Coursework Experience: 

This is an optional section for those with limited traditional work experience or for those whose educational background shows greater career readiness for the desired job. Limit this section to three courses, listing only the most relevant experience.   

  • Follow the work experience formatting and writing guidelines. 
  • Include the course title, month/year the course was completed. 
  • Highlight relevant experience gained in the course, knowledge gained, or skills learned. Use 2-6 bullet points to highlight relevant experience or knowledge gained, and learned skills. 
    • Be sure to write what you did, do not copy and paste the course description.


This section includes certifications that are not typically obtained through post-secondary education (e.g. Lean Six Sigma, BLS, CPR, ServSafe, OSHA). 

  • Include certification title, name of certifying body, and date received. 

Community and Campus Involvement: 

  • Follow the work experience formatting and writing guidelines. 
  • Include position or title, organization, and dates of involvement. 
  • For those with limited traditional work experience, a short (1-3) bulleted list of accomplishments and experiences gained may be included.


In this section highlight any hard and soft skills that are relevant to the position. 

  • This section should include 2-6 skills with an emphasis on hard skills specific to the position.
  • Be specific in your proficiency level by using a quantifier (e.g. basic, advanced, expert).

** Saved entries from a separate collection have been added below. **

First-principles data

Calculations on Th3Pt3Sb4 (I-43d, #220) with HSE06 hybrid DFT yield a calculated bandgap energy of 1.35 eV.
With a search for hops corrected in HSE06 (with a learned potential, which alone relaxed some or all structures), we obtain for ZnAl2GeN4 (I-4, #82) (ion: Cu, by: interstitial, directions: 1) a copper interstitial migration energy along the most favorable pathway (HSE06) of 1.35 eV.
Calculations on SrCaCuO2I2 (P4nc, #104) with r2SCAN+U+rVV10 yield a volume of 23.3 Å³/atom.
With r2SCAN+rVV10, we obtain for Cs3Sc8S12 (P2/m, #10) a G of 31 GPa and an elastic modulus of 77 GPa.
Calculations on K15N16O16ClF32 (P1, #1) with r2SCANh yield a calculated bandgap energy of 3.53 eV.
With r2SCAN+rVV10, we obtain for a (001) slab of LiMgCd2InS5 (Pm, #6) a semilocal ionization energy of 6.77 eV and an electron affinity at the semilocal level of 4.98 eV.
With the study of doping limits (r2SCAN, against HSE06's band edges), we obtain for MgGa2Se4 (I-4, #82) a p-type doping limit relative to the valence band maximum of 0.93 eV and an n-type Fermi-level pinning position below the conduction band edge of 0.54 eV.
With r2SCAN+rVV10, we obtain for Nb4Sb3Se4S4 (P-1) (remark: the magnetic order is undecided) a magnetization M of 0.19 μB/atom.
Calculations on a (100) slab of La3AcSi4O13 (P-1, #2) with r2SCAN meta-GGA yield a surface formation energy of 0.74 J/m².
With r2SCAN+rVV10, we obtain for InGa3O6 (Cm, #8) an enthalpy of formation of -1.99 eV atom⁻¹.
Calculations on Pd3As (Pnma, #62) with HSE06 hybrid DFT yield an enthalpy of formation of -0.50 eV atom⁻¹.
Calculations on a (0001) slab of MnTa3O6 (P6322, #182) with r2SCAN meta-GGA yield a work function φ of 3.66 eV.
With r2SCAN+rVV10, we obtain for K2BeC6H3 (P-3c1, #165) a mass density of 1.77 g/cm3, a decomposition energy (negative if stable) of 158 meV per atom, a cohesion energy of 4.96 eV atom⁻¹ and a density of states at the Fermi level of 0.22 per eV per atom.
With HSE06 hybrid DFT, we obtain for AsP3 (Pm, #6) a calculated minimum direct band gap of 0.37 eV and a calculated energy gap including spin-orbit interaction of 0.15 eV.
Calculations on CdZnO2 (Pna21, #33) with HSE06 hybrid DFT yield a calculated minimum direct band gap of 1.62 eV, a calculated energy gap including spin-orbit interaction of 1.61 eV, a mass density of 6.25 g/cm3 and a decomposition energy (negative if stable) of 13 meV per atom.
With r2SCAN meta-GGA, we obtain for SrLaAlTiO6 (F-43m) a magnetization M of 0.00 μB/atom.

Awards and recognition from work, academics, or community activity may be listed here, or within the related section (e.g. education, community involvement, work experience). 

  • Include the name of the award, organization who provided the award, and date received. 

It is recommended that each bullet point under work experience begin with a strong action verb. This showcases what you have accomplished within the role. Here is a list of action verbs to utilize throughout the resume.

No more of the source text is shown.